Below is what a typical serverless.yml file configuration looks like using the Serverless Framework. The scripting language used is proprietary serverless.js, specific for a node.js app running on a MongoDB data store layer. This setup is similar to our own.
The provider section of the config file allows for the full exploration of cloud services providers. However, we continue to use AWS as our go-to provider as we’ve found that other providers cause capacity bottlenecks as we continue supporting more of the world’s largest retailers and brands. After AWS is selected, each function across the implementation is associated with a handler and specific API gateways.
Using this template has dramatically improved the accuracy and speed of infrastructure configurations as we scale with serverless.
As good as the story sounds so far, we have experienced our fair share of challenges with serverless and continue to experiment with ways to maintain business efficiencies while improving capacity and performance.
While our current setup has enough capacity to support existing customers, there's always concern about having enough serverless infrastructure to support more, larger customers—especially during holiday shopping bursts. To get ahead of this, we are experimenting with augmenting Lambda with Amazon EKS using serverless containers with AWS Fargate.

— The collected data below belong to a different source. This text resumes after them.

Relaxed structures: R-3m CdCl2(0001) on R-3m Sr3V2O8(0001)

7 cells of CdCl2(0001) on 3 of Sr3V2O8(0001), with [41-50] along [10-10]; the film is strained by −4.9% and −4.9% in the plane and +5.2% along its normal. The learned potential PET-MAD placed the film on the substrate, for up to three pairs of terminations. DFT then relaxed up to 6 Å on each side of the interface, with the rest of the substrate held and the rest of the film rigid, and the same atoms of each slab alone.

The interface (28 Cd, 56 Cl, 72 O, 27 Sr and 18 V atoms), relaxed in r2SCAN+rVV10:
201
Lattice="0 9.6626 0 -8.3681 -4.8313 0 0 0 56" pbc="T T F"
Sr -5.675 0.011 6.701
Sr -0.097 0.011 6.701
Sr -2.886 4.842 6.701
O -3.163 0.122 6.942
O -5.952 4.954 6.942
O -0.373 4.954 6.942
O -6.923 2.178 7.13
O -1.344 2.178 7.13
O -4.133 7.01 7.13
O -6.857 -2.105 7.33
O -4.067 2.726 7.33
O -1.278 7.558 7.33
V -5.629 -3.225 7.713
V -2.84 1.606 7.713
V -0.05 6.438 7.713
O -5.387 -0.157 8.98
O -8.177 4.674 8.98
O -2.598 4.674 8.98
Sr -2.954 -1.417 9.118
Sr -5.744 3.414 9.118
Sr -0.165 3.414 9.118
O -8.273 1.289 9.386
O -2.694 1.289 9.386
O -5.483 6.121 9.386
V -5.585 0.002 10.659
V -0.006 0.002 10.659
V -2.795 4.833 10.659
O -6.971 -0.84 11.191
O -5.649 1.635 11.154
O -0.07 1.635 11.154
O -4.181 3.991 11.191
O -2.86 6.466 11.154
O -1.392 8.823 11.191
O -4.212 -0.753 11.326
O -7.001 4.078 11.326
O -1.423 4.078 11.326
Sr -5.579 -3.221 11.798
Sr -2.789 1.61 11.798
Sr 0 6.442 11.798
Sr -2.789 -1.61 13.218
Sr -5.579 3.221 13.218
Sr 0 3.221 13.218
O -6.973 -4.026 13.816
O -5.579 -1.611 13.816
O -6.974 0.806 13.816
O -4.183 0.806 13.816
O -1.395 0.806 13.816
O -2.789 3.22 13.816
O -4.185 5.637 13.816
O -1.394 5.637 13.816
O 0 8.051 13.816
V -5.579 0 14.401
V 0 0 14.401
V -2.789 4.831 14.401
O -2.789 -1.61 15.628
O -5.579 3.221 15.628
O 0 3.221 15.628
Sr -5.579 -3.221 15.864
Sr -2.789 1.61 15.864
Sr 0 6.442 15.864
O -5.579 0 16.1
O 0 0 16.1
O -2.789 4.831 16.1
V -2.789 -1.61 17.327
V -5.579 3.221 17.327
V 0 3.221 17.327
O -6.973 -2.416 17.912
O -4.185 -2.416 17.912
O -2.789 0.001 17.912
O -6.974 2.415 17.912
O -4.183 2.415 17.912
O -1.395 2.415 17.912
O -5.579 4.832 17.912
O 0 4.832 17.912
O -1.394 7.247 17.912
Sr -5.579 0 18.51
Sr 0 0 18.51
Sr -2.789 4.831 18.51
Sr -5.579 -3.221 19.93
Sr -2.789 1.61 19.93
Sr 0 6.442 19.93
O -7.041 -0.776 20.407
O -1.457 -0.781 20.407
O -4.246 4.058 20.402
O -8.294 -3.24 20.537
O -5.504 1.594 20.542
O -2.722 6.425 20.535
O -4.248 -0.881 20.572
O -1.459 3.947 20.578
O -7.034 3.951 20.572
V -8.366 -1.619 21.069
V -5.572 3.219 21.065
V -2.788 8.046 21.066
O -2.453 1.53 22.346
O -8.059 1.548 22.358
O -5.265 6.387 22.358
Sr -5.823 -0.053 22.606
Sr -0.227 -0.064 22.607
Sr -3.011 4.796 22.609
O -8.128 -1.53 22.749
O -5.335 3.321 22.743
O -2.558 8.128 22.746
V -2.799 1.558 24.02
V -5.599 6.397 24.036
V -0.013 6.403 24.042
O -7.173 -3.792 24.436
O -4.382 1.05 24.409
O -1.595 5.898 24.445
O -5.377 -1.683 24.637
O -2.552 3.142 24.608
O -8.116 3.151 24.627
O -7.249 0.547 24.799
O -1.679 0.535 24.798
O -4.453 5.393 24.805
Sr -0.048 3.138 25.025
Sr -5.61 3.151 25.015
Sr -2.876 7.986 25.021
Cl -7.929 -0.433 27.942
Cl -4.304 0.237 27.865
Cl -0.717 0.951 27.898
Cl -3.13 3.67 27.889
Cl -5.523 6.448 27.864
Cl -1.893 7.133 27.922
Cl -6.726 2.979 27.959
Cd -5.888 -1.155 29.394
Cd -2.324 -0.434 29.422
Cd -7.107 5.106 29.439
Cd -3.546 5.739 29.391
Cd -8.306 1.611 29.534
Cd -4.694 2.299 29.454
Cd -1.143 2.988 29.469
Cl -3.906 -1.847 30.938
Cl -7.489 -2.496 30.979
Cl -6.283 0.901 30.974
Cl -2.723 1.604 30.997
Cl -5.124 4.379 30.967
Cl -1.568 5.066 30.983
Cl -0.335 8.546 30.977
Cl -5.91 -1.147 33.985
Cl -2.324 -0.457 33.985
Cl -8.301 1.614 33.985
Cl -4.715 2.304 33.985
Cl -1.129 2.994 33.985
Cl -7.106 5.065 33.985
Cl -3.52 5.755 33.985
Cd -7.504 -2.528 35.524
Cd -3.917 -1.838 35.524
Cd -6.308 0.923 35.524
Cd -2.722 1.613 35.524
Cd -5.113 4.374 35.524
Cd -1.526 5.064 35.524
Cd -0.331 8.515 35.524
Cl -7.902 -0.458 37.061
Cl -4.316 0.232 37.061
Cl -0.73 0.923 37.061
Cl -6.707 2.993 37.061
Cl -3.12 3.683 37.061
Cl -5.511 6.444 37.061
Cl -1.925 7.134 37.061
Cl -7.504 -2.528 40.079
Cl -3.918 -1.837 40.079
Cl -6.309 0.923 40.079
Cl -2.723 1.614 40.079
Cl -5.114 4.374 40.079
Cl -1.527 5.064 40.079
Cl -0.332 8.515 40.079
Cd -7.902 -0.457 41.617
Cd -4.316 0.233 41.617
Cd -0.729 0.923 41.617
Cd -6.707 2.994 41.617
Cd -3.12 3.684 41.617
Cd -5.511 6.445 41.617
Cd -1.925 7.135 41.617
Cl -5.91 -1.148 43.154
Cl -2.324 -0.458 43.154
Cl -8.301 1.613 43.154
Cl -4.714 2.303 43.154
Cl -1.128 2.993 43.154
Cl -7.105 5.064 43.154
Cl -3.519 5.754 43.154
Cl -7.896 -0.455 46.203
Cl -4.31 0.236 46.203
Cl -0.723 0.926 46.203
Cl -6.7 2.996 46.203
Cl -3.114 3.686 46.203
Cl -5.505 6.447 46.203
Cl -1.919 7.137 46.203
Cd -5.906 -1.147 47.734
Cd -2.32 -0.456 47.734
Cd -8.297 1.614 47.734
Cd -4.71 2.304 47.734
Cd -1.124 2.995 47.734
Cd -7.101 5.065 47.734
Cd -3.515 5.755 47.734
Cl -7.498 -2.528 49.274
Cl -3.911 -1.838 49.274
Cl -6.302 0.923 49.274
Cl -2.716 1.613 49.274
Cl -5.107 4.374 49.274
Cl -1.52 5.064 49.274
Cl -0.325 8.515 49.274

The strained slab of R-3m CdCl2(0001) alone (28 Cd and 56 Cl atoms), relaxed in r2SCAN+rVV10:
84
Lattice="0 9.6626 0 -8.3681 -4.8313 0 0 0 34.56" pbc="T T F"
Cl -7.904 -0.463 6.578
Cl -4.317 0.227 6.578
Cl -0.731 0.917 6.578
Cl -6.708 2.987 6.578
Cl -3.122 3.678 6.578
Cl -5.513 6.438 6.578
Cl -1.926 7.128 6.578
Cd -5.911 -1.154 8.12
Cd -2.325 -0.463 8.12
Cd -8.302 1.607 8.12
Cd -4.716 2.297 8.12
Cd -1.13 2.987 8.12
Cd -7.107 5.058 8.12
Cd -3.52 5.748 8.12
Cl -7.505 -2.534 9.654
Cl -3.919 -1.844 9.654
Cl -6.31 0.917 9.654
Cl -2.724 1.607 9.654
Cl -5.115 4.368 9.654
Cl -1.528 5.058 9.654
Cl -0.333 8.509 9.654
Cl -5.911 -1.153 12.693
Cl -2.324 -0.463 12.693
Cl -8.302 1.608 12.693
Cl -4.715 2.298 12.693
Cl -1.129 2.988 12.693
Cl -7.106 5.059 12.693
Cl -3.52 5.749 12.693
Cd -7.504 -2.534 14.232
Cd -3.917 -1.844 14.232
Cd -6.308 0.917 14.232
Cd -2.722 1.607 14.232
Cd -5.113 4.368 14.232
Cd -1.527 5.058 14.232
Cd -0.331 8.509 14.232
Cl -7.902 -0.464 15.768
Cl -4.316 0.227 15.768
Cl -0.73 0.917 15.768
Cl -6.707 2.987 15.768
Cl -3.121 3.677 15.768
Cl -5.511 6.438 15.768
Cl -1.925 7.128 15.768
Cl -7.505 -2.533 18.787
Cl -3.918 -1.843 18.787
Cl -6.309 0.917 18.787
Cl -2.723 1.608 18.787
Cl -5.114 4.368 18.787
Cl -1.527 5.059 18.787
Cl -0.332 8.51 18.787
Cd -7.902 -0.463 20.325
Cd -4.316 0.227 20.325
Cd -0.73 0.917 20.325
Cd -6.707 2.988 20.325
Cd -3.12 3.678 20.325
Cd -5.511 6.439 20.325
Cd -1.925 7.129 20.325
Cl -5.91 -1.154 21.862
Cl -2.324 -0.464 21.862
Cl -8.301 1.607 21.862
Cl -4.715 2.297 21.862
Cl -1.128 2.987 21.862
Cl -7.105 5.058 21.862
Cl -3.519 5.748 21.862
Cl -7.896 -0.461 24.91
Cl -4.31 0.23 24.91
Cl -0.724 0.92 24.91
Cl -6.701 2.99 24.91
Cl -3.114 3.681 24.91
Cl -5.505 6.441 24.91
Cl -1.919 7.131 24.91
Cd -5.906 -1.152 26.442
Cd -2.32 -0.462 26.442
Cd -8.297 1.608 26.442
Cd -4.711 2.299 26.442
Cd -1.124 2.989 26.442
Cd -7.101 5.059 26.442
Cd -3.515 5.75 26.442
Cl -7.498 -2.534 27.982
Cl -3.911 -1.844 27.982
Cl -6.302 0.917 27.982
Cl -2.716 1.607 27.982
Cl -5.107 4.368 27.982
Cl -1.521 5.058 27.982
Cl -0.325 8.509 27.982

Cloud-agnostic support is an option we are exploring as well. But before allowing customers to dictate their cloud provider, we need to better understand capacity with GCP and Azure. With customers calling the shots for infrastructure, capacity issues could also arise with AWS. For instance, if a customer selects an AWS region of deployment outside USA East and West, burst concurrency diminishes.
What makes serverless efficient for your business can cause inefficiencies with application performance, particularly when using Lambda functions. These inefficiencies occur during the cold start duration when Lambda is downloading your code and starting a new execution environment.
To reduce inefficiencies, we have tested and implemented several performance optimizations. One workaround we use for avoiding cold starts is periodic warmup events that counteract environment timeouts. We are also exploring Lambda@Edge (Lambda + Amazon Cloudfront) to offset any latency caused by Lambda. However, while doing this, we are trying not to defeat the cost-benefit variable for which Lambda was chosen in the first place.
Stick with Serverless?
Despite these challenges, we remain loyal to serverless infrastructure and putting product development ahead of server management. As one of the fastest-growing tech startups in e-commerce this year, serverless has served us well in supporting new customers while enabling fast iterations of new commerce services like Subscriptions and Loyalty Management.
While AWS Lambda is not yet perfect, we have noticed that, as fabric grows, so too does Lambda in terms of capacity. This gives us breathing room to test iterations of Lambda and other serverless offerings from AWS while continuing conversations and experimentation around matching the right architecture with the right infrastructure.